Where does all this leave the balance sheet? Crudely, the British model seems to produce more social mobility, though perhaps at the price of greater extremist activity and complacency about its entrenched ghettos. The French model may give less space to radicalism, but fails to promote social mobility, and is no guard against ghettos forming. Evry's mayor puts it well when he comments that France is accumulating the disadvantages of British multiculturalism without the advantages.

The difficulty lies in deciding what to do about it. Current policy carries risks. The headscarf ban, designed to strengthen French secularism, could end up threatening it: the ban plays into the hands of Islamist groups, who claim that Islam is being stigmatised. At the same time, Mr Sarkozy's new Muslim council brings its own dangers. The more Muslim leaders once considered extremist co-operate with the government, the more young jobless Muslims could turn to other voices outside the council, such as those behind the recent march against the ban in Paris. Tariq Ramadan, for instance, the Swiss grandson of the founder of the Islamist Muslim Brotherhood, is fast becoming a hero on run-down French housing estates.

Some are beginning to advocate a more radical rethink of the current French model. There are stirrings, for instance, of a public debate on “positive discrimination”, despite Mr Chirac's declaration that such thinking is “unacceptable”. If waiting for individual merit to rise to the top is not working, argues Mr Sarkozy, then some sort of hand-up should be considered. The idea of favouring groups, though, makes the French tie themselves in knots. How do you discriminate in favour of a group when the country doesn't recognise any, and all are equal before the law?

Quietly, practical ways are being found around the theoretical objections. Sciences-Po, a respected college in Paris, lets schoolchildren living in certain “educational priority zones” skip the fiercely competitive entrance exam. Most happen to be non-white. “It's illegitimate to hide behind republican principles and do nothing,” argues Richard Descoings, the college's head. Towns like Evry are finding ways to support Muslim activities and skirt the official ban on state finance and religion. Indeed, Evry's mayor argues that France should explicitly help to finance legitimate mosques, in order to avoid the radicalism that comes in from the Gulf and North Africa. Some 90% of France's 900 or so official and self-proclaimed imams are foreign-trained and sponsored.

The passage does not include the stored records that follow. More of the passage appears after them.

Computed values

Crystal, Space group, Case, Method, Remark, Result
tetragonal (P42/nmc) HfO2 with Sc on 6.25% of the cation sites and compensating vacancies on 1.56% of the O sites, -, "clamped to the polar phase's (111) plane at +2% biaxial strain, in its own lowest orientation, one quasi-random Hf30Sc2O63 cell", r2SCAN+rVV10, "this method missed its lab check; the tetragonal cell is distorted, and is tetragonal only on average", "mean static relative permittivity at constant strain 29.9; clamped out-of-plane static dielectric constant, with the fourfold axis tilted about 55° from the normal 24.6; smallest principal static relative permittivity, strain-clamped 18.5; intermediate principal component of the static permittivity tensor (clamped) 28.7; largest principal low-frequency dielectric constant, clamped (fixed strain) 42.3"
α-cristobalite SiO2(101) with 4.9 OCH3 per nm², -, surface Si atom (bonded to 4 O; 3.3 Å below the surface's top heavy atom; one of 4 alike), PBEsol ΔSCF on r2SCAN+rVV10 geometries, "its lab check passed, but had no case like this", "Si 2p3/2 binding energy (referenced to the vacuum level, calibrated to one measured line) 107.40 eV"
isolated system of one neutral copper atom and one neutral bismuth atom, -, "lowest state identified, atoms colliding head-on, vs. initial relative kinetic energy", scalar-relativistic r2SCAN, "not checked against measurements; lacks spin-orbit coupling, which matters here", distance of closest approach r0 at E = 1 eV 1.898 Å; distance of closest approach r0 at E = 3 eV 1.804 Å; distance of closest approach r0 at E = 10 eV 1.624 Å; distance of closest approach r0 at E = 30 eV 1.408 Å; distance of closest approach r0 at E = 100 eV 1.149 Å
rutile GeO2, P42/mnm, "Cu on Ge's site, in its lowest form at each charge", r2SCAN, not checked against measurements, "ε(−/2−) − Ev 2.15 eV; linear pressure coefficient of ε(-1/-2) − E_VBM 35 meV/GPa; shift per unit pressure of the (-1/-2) trap depth measured from the conduction band edge, EC − ET 16 meV/GPa"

First-principles data

optB88-vdW run on TiSiGe [P2/c, #13], -1.5% biaxial strain in the (010) plane finished: calculated electronic band gap = 0.00 eV
r2SCAN meta-GGA run on W13Ta3 [Amm2, #38] finished: calculated electronic band gap = 0.00 eV
SevenNet-0 (machine-learned potential) run on AlPdU [P-62m, #189] finished: elastic tensor component C44 = 34.59 GPa, VRH Poisson's ratio = 0.401, polycrystalline longitudinal elastic wave velocity vl = 3.491 km s⁻¹, S-wave velocity of the polycrystalline material = 1.417 km s⁻¹, Debye characteristic temperature from elastic data = 177.4 K
HSE06 hybrid DFT run on SnCs2Cl5Br [I4mm, #107] finished: calculated smallest valence-to-conduction band gap at the same k-point = 3.756 eV
WC run on FeKF6 [R-3, #148] finished: largest on-site spin moment = 2.342 μ_B
GW (G0W0 from r²SCAN) run on silver dimolybdate [P-1, #2] finished: calculated electronic band gap = 3.65 eV; vs measured: band gap 2.63 eV (diffuse reflectance)
DFT (PBEsol) run on iron monosilicide [P21/c, #14], +1.6% uniaxial strain along [100] finished: N(E) within ~0.2 eV of EF = 0.948 states/eV per atom, spin polarization around the Fermi energy = -24.23 %, largest on-site spin moment = 0.791 μ_B, elastic strain energy = 3.183 meV atom⁻¹, σ_uniaxial (tensile > 0) = 5.583 GPa
r2SCAN meta-GGA run on AlFeGe [I4mm, #107] finished: elastic tensor component C12 = 122.4 GPa, elastic tensor component C13 = 106.6 GPa, elastic tensor component C33 = 268.9 GPa, elastic tensor component C44 = 127.3 GPa, largest on-site spin moment = 1.297 μ_B, VRH Poisson's ratio = 0.253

Perhaps the most devastating criticism of the rigidity of current French policy was delivered in a recent report from the Institut Montaigne, a think-tank. It talked of France's “rampant ethnic segregation” and “veritable ghettos”. The country, it said, “scarcely recognises itself as a pluri-ethnic nation”. It urged France to “recognise the reality of minorities”, and, most important, to put in place a programme designed to reflect ethnic “diversity”, including positive discrimination.

That common glue

The British, too, are beginning to recognise the drawbacks of their own approach. David Blunkett, the home secretary, is introducing citizenship classes to ensure that Britons can at least speak English and know a little of their history—not hitherto much of a concern. Quite sensibly, there is more talk of the need to strengthen common glue so that differences can continue to flourish. Trevor Phillips, the black head of the Commission for Racial Equality, says he wants to rehabilitate the term “integration”. “People think we tolerate any old nonsense because it's part of their culture: that's nonsense,” he says. “To make the idea of a British Muslim a reality means paying as much attention to “British” as to “Muslim”.